The government won’t release data on the effectiveness of the call-up.

The latest manpower struggle coincides with a sense of gloom settling over Ukraine, with a counteroffensive that’s yielded few results fueling a sense that the war won’t end any time soon. Add to that the prospect of winter missile strikes and anxiety over deliveries from allies and Zelenskyy’s political calculus gets harder.

“The president’s office fears that approval of this law may escalate tensions,” Volodymyr Fesenko, head of the Penta research institute in Kyiv, said. “It may also boost ‘peace at any cost’ sentiment. This trend – though not very popular yet – is already here and it may intensify.”

Recruitment has had a tortuous history on both sides of the front line, dating at least to social tensions from the Soviet Union’s 1979 invasion of Afghanistan, a war that helped precipitate the country’s collapse.

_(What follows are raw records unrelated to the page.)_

Approximate values from a learned model for possibly hypothetical materials

amorphous Ga–Ge–Sb–Te–Se (11 at.% Ga, 9 at.% Ge, 32 at.% Sb, 41 at.% Te and 7 at.% Se); ML-hybrid DFT (HSE06) (remark: a learned potential made the glass); predicted gap without tail states 1.34 eV
amorphous Ta73Al27 oxynitride with 27% N; ML-DFT (r2SCAN) (remark: a learned potential made the glass); predicted gap with tail states 2.64 eV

| Formula | Symmetry | System | Theory | Remark | Result |
|---|---|---|---|---|---|
| Bi10Y5Br3N2O20 | P-1, no. 2 | Pb at the Bi position (Pb_Bi) | ML-HSE06 | further charges may be stable | (0/-) thermodynamic transition level above the valence band edge 0.60 eV |
| Pnma P2O5 (100)/P-3m1 HfS2 (0001) heterointerface | - | - | ML-r²SCAN+rVV10 with HSE06 band edges | - | band offset VBM(P2O5) − VBM(HfS2) -4.55 eV |
| Pnma ZrGe(001) on Cmcm Sr3Sn2O7(100) | - | - | ML-r²SCAN+rVV10 with HSE06 band edges | this method failed a lab check | n-type Schottky barrier height 0.10 eV |
| La2TeS2 | P-3m1, no. 164 | - | ML-r²SCAN+rVV10 | - | average electron effective mass 0.73 m0 |
| GaZn2I8 | Cm, no. 8 | - | ML-r²SCAN+U+rVV10 | - | average electron effective mass 3.2 m0 |
| P-31m BaSb2O6 (10-11)/R3m Sb2TeSe2 (0001) heterointerface | - | - | ML-r²SCAN+rVV10 with HSE06 band edges | - | band offset VBM(BaSb2O6) − VBM(Sb2TeSe2) -3.11 eV |
| La2Ir | Cmcm | - | ML-r²SCAN | - | enthalpy of formation -0.65 eV/atom |
| PdNi2Se4 | Imma, no. 74 | (121)-oriented surface | ML-r²SCAN+rVV10 | - | surface energy 0.78 J/m^2 |
| CdSSe (Se content 6.25%)/InGaAs (In content 12.5%) heterojunction, strained to GaAs (001) | - | - | ML-HSE06 + SOC | this method failed a lab check | band offset CBM(In0.125Ga0.875As) − CBM(CdS0.9375Se0.0625) 0.42 eV |
| MnCaBaF7 | P2_1/c, no. 14 | (001)-oriented surface, from the bulk band edges | ML-r²SCAN+U | - | ionization potential 6.32 eV |
| CdBe2S3 | Fdd2 | (010) surface | ML-r²SCAN+rVV10 | - | surface energy 0.68 J/m^2 |
| BaAs2O6 | C2/c, no. 15 | Sn at the As position (Sn_As) | ML-r²SCAN with HSE06 band edges | further charges may be stable | (+/0) thermodynamic transition level above the valence band edge 0.70 eV |
| melt-quenched amorphous silicon strontium oxynitride (Sr/(Si+Sr) = 0.05, N/(N+O) = 0.27) | - | - | ML-r²SCAN | a learned potential made the glass | formation energy E_f -2.33 eV/atom |
| MgAs2 | I4122 | Si on As's site, in the growth that favours it most | ML-r²SCAN with HSE06 band edges | further charges may be stable | formation energy with the Fermi level at midgap 1.84 eV |
| TiSb2PtO6 | P1, no. 1 | - | ML-r²SCAN+U | without LO-TO splitting | highest Γ-point phonon frequency 767 cm-1 |
| amorphous Fe73Al27 oxide | - | - | ML-r²SCAN+rVV10 | a learned potential made the glass | ΔEf -2.39 eV/atom |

Neural-network predictions for real and hypothetical materials (not simulated directly)

We ran ML-DD-RSH-CAM on Zn_{Se} in Zn3CdSe4 (space group P-43m) (remark: further charges may be stable) and found that its charge-state transition level (0/1-) referenced to the VBM is 2.62 eV. When O_{Bi} in BaMg2Bi2 (space group P-3m1) is calculated with ML-r2SCAN+rVV10 with HSE06 band edges (remark: further charges may be stable), the charge-state transition level (0/1-) referenced to the VBM is 0.96 eV.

compound & space group & system & theory & remark & result \\
\hline
ScMg$_{8}$Pd$_{6}$ & R-3 & - & ML-DFT-r2SCAN & - & room-temperature resistivity 11.6 μΩ·cm \\
Bi$_{3}$SbAsP & I4/mmm & - & ML-DFT-r2SCAN & - & estimated VBM–CBM gap 0.00 eV \\
HfZn$_{2}$/diamond (110) & - & - & ML-r²SCAN with HSE06 band edges & this method failed a lab check & Schottky barrier Φ$_{n}$ 4.28 eV \\
DyRu2Al2B & P4/mmm & - & ML-DFT-r2SCAN & 4f levels left out & estimated VBM–CBM gap 0.00 eV \\
CaAl4O7 & C2/c & - & ML-DFT-r2SCAN & - & static dielectric constant ε$_{0}$ 7.8 \\
Zr$_{2}$WCo$_{3}$ & P6$_{3}$/mmc & (10-10) surface plane & ML-DFT-r2SCAN & - & work function 3.65 eV \\
Rb$_{2}$U$_{2}$S$_{5}$ & Cmce & - & ML-r²SCAN+rVV10 & - & electron effective mass 9.8 m₀ \\
Y$_{4}$Ga$_{8}$Ni$_{2}$Ge$_{5}$Rh & P312 & - & ML-DFT-r2SCAN & - & Drude plasma frequency 3.24 eV \\
La2MgFe3SnCN & Pbcm & - & ML-DFT-r2SCAN & - & rigidity modulus 53 GPa \\
non-crystalline Y$_{0.8}$Sr$_{0.2}$O$_{0.587}$N$_{0.542}$ & - & - & ML-r²SCAN+rVV10 & a learned potential made the glass & gravimetric density 4.82 g/cm3 \\
Sr$_{2}$CoIn$_{3}$ & P6$_{3}$/mmc & - & ML-DFT-r2SCAN & - & estimated VBM–CBM gap 0.00 eV \\
Rb$_{5}$Tl$_{3}$N & Cmcm & - & ML-DFT-r2SCAN & - & formation energy per atom -0.12 eV per atom \\
Sr3NiTcO6 & R-3c & - & ML-DFT-r2SCAN & - & rigidity modulus 64 GPa \\
TiGeBi$_{2}$Se$_{3}$O$_{13}$ & F-43m & O$_{\mathrm{i}}$ & ML-r²SCAN with HSE06 band edges & further charges may be stable & ε(0/-) − E$_{v}$ 1.76 eV \\
HIO$_{3}$ (hydrogen iodate) & P6$_{3}$ & - & ML-DFT-r2SCAN & - & effective mass of a hole (m*$_{h}$) 2.88 m₀ \\
Fe$_{5}$Ga & Cmmm & - & ML-DFT-PBEsol & - & room-temperature resistivity 18.6 μΩ·cm \\
Ag$_{5}$AsS$_{5}$ & I4/mmm & - & ML-r²SCAN+rVV10 & - & formation energy per atom -0.05 eV per atom \\
non-crystalline 68TiO$_{2}$–32PbO (mol%) & - & - & ML-DFT-r2SCAN & a learned potential made the glass & ε(0) 29.5 \\
ZrCl$_{2}$ (0001) (R3m) covered by HfSiS (001) (P4/nmm), coincidence cell 2 & - & - & ML-r²SCAN+rVV10 with HSE06 band edges & this method failed a lab check & Schottky barrier Φ$_{n}$ 1.20 eV \\
Na3V4Fe5S9O9 & C2/c & - & ML-DFT-HSE06 & - & formation energy per atom -1.52 eV per atom \\
non-crystalline 49.4SiO$_{2}$–38.2HfO$_{2}$–12.4Y$_{2}$O$_{3}$ (mol%) & - & - & ML-r²SCAN+rVV10 & a learned potential made the glass & tensile modulus 98 GPa \\
KLiO & Cmce & - & ML-r²SCAN+rVV10 & - & effective mass of a hole (m*$_{h}$) 4.7 m₀ \\
non-crystalline 42.2In$_{2}$O$_{3}$–20.7Ga$_{2}$O$_{3}$–27.6SnO$_{2}$–9.5Y$_{2}$O$_{3}$ (mol%) & - & - & ML-r²SCAN+rVV10 & a learned potential made the glass & tensile modulus 114 GPa \\
P63/mmc Zr(0001) on Fm-3m PbS(100) & - & - & ML-r²SCAN+rVV10 with HSE06 band edges & this method failed a lab check & Schottky barrier Φ$_{n}$ 0.15 eV \\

President Vladimir Putin has been careful to avoid suggestions that the country plans a new mobilization after hundreds of thousands of Russians fled the country after he announced 300,000 would be drafted into military service in September last year.

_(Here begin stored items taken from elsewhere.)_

Within ML-r²SCAN and HSE06, La4Ta2NbVO16 (C2/c, monoclinic) is found to have a static dielectric constant κ of 20.6.
Within ML-r²SCAN, Zr3SnO8 (P-43m, cubic) is found to have an ε∞ (r2SCAN) of 5.02.
Within ML-r²SCAN+U+rVV10, ZnTl2Br6Cl2 (C2/m, monoclinic) is found to have a hole eff. mass of 2.00 m_0.
Within ML-r²SCAN+U, RaCrPPdO6 (P1, triclinic) is found to have an effective mass of electrons of 6.7 m_0.
Within ML-r²SCAN, amorphous Hf75Ni25 oxide (remark: a learned potential made the glass) is found to have a static k value of 18.7.
non-crystalline Hf–As–Se (6 at.% Hf, 21 at.% As and 73 at.% Se) was studied in ML-r²SCAN+rVV10 (remark: a learned potential made the glass), where its formation energy relative to the pure elements equals -0.13 eV atom⁻¹.
The (121) face of Hf10Al3In3As2 (P2/m, monoclinic) was studied in ML-r²SCAN, where its work function equals 4.17 eV.
Within ML-r²SCAN, the (332) face of Mo2Sn (I4/m, tetragonal) is found to have a surface formation energy of 1.66 J m-2.
Within an ML model of the study of a defect (r²SCAN+rVV10, against HSE06's band edges, with one trapped carrier's self-interaction removed), arsenic at the selenium position in Rb5Er3Cd3HgSe11 (P-3m1, trigonal) (remark: further charges may be stable) is found to have a ΔHf of the defect at EF = E_VBM + Eg/2 in its most favorable growth limit of 1.68 eV.
Within ML-r²SCAN, non-crystalline Si-Ta-Al-O-N (cation ratio Si:Ta:Al = 53:41:6, N/(N+O) = 0.33) (remark: a learned potential made the glass) is found to have an energy of formation (E_form) of -2.21 eV atom⁻¹.
non-crystalline Ga–Ge–Si–As (42 at.% Ga, 32 at.% Ge, 19 at.% Si and 7 at.% As) was studied in an ML model of a learned potential, where its volumetric mass density equals 4.63 g/cc.
Within ML-r²SCAN+rVV10, YTlSn6Te3S5 (Pa-3) (temperature: 300) is found to have a mean κ_lat at 300 K with no phonon–isotope scattering (r2SCAN phonon BTE) of 0.40 W/m·K.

ML estimates for known or invented materials (not first-principles results)

- cubic Y3Co6Ga2 in Im-3m, no. 229: ML-r2SCAN phonon-limited resistivity at 300 K 107 μΩ cm
- Ca2Cu2Sn3 in Cmcm: ML-r2SCAN phonon-limited resistivity at 300 K 29.7 μΩ cm
- orthorhombic Ho2RuAs6 in Cmmm, no. 65: ML-r2SCAN phonon-limited resistivity at 300 K 43.2 μΩ cm
- cubic TmZr7Sb8 in P213, no. 198: ML-PBEsol + spin-orbit coupling phonon-limited resistivity at 300 K 35.1 μΩ cm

Opinion polls showed a spike in public alarm among Russians after partial mobilization, as people worried their families may be drawn into the fighting. With Putin likely preparing for a fifth presidential term in an election scheduled for March, officials are playing down speculation that a new drive may be announced after the vote.

Kremlin officials set a target of recruiting as many as 400,000 contract soldiers this year. Former President Dmitry Medvedev, now the deputy head of Russia’s security council, claimed in October that 385,000 had joined the ranks of the military so far, with as many as 1,600 recruits a day.

Russian advertising campaigns lean on calls to patriotism to join up, while topping the offer with relatively high levels of military pay, a figure that can run to three times the average salary.

Ukraine’s military authorities have had support for broadening the call-up from allies. Former U.K. Defense Secretary Ben Wallace, writing in an op-ed for the Telegraph in October, encouraged Kyiv to enlist more younger men in its aim to win the war, comparing the effort with the Kremlin’s tactics.

“I understand President Zelenskyy’s desire to preserve the young for the future,” Wallace wrote. “But the fact is that Russia is mobilizing the whole country by stealth.”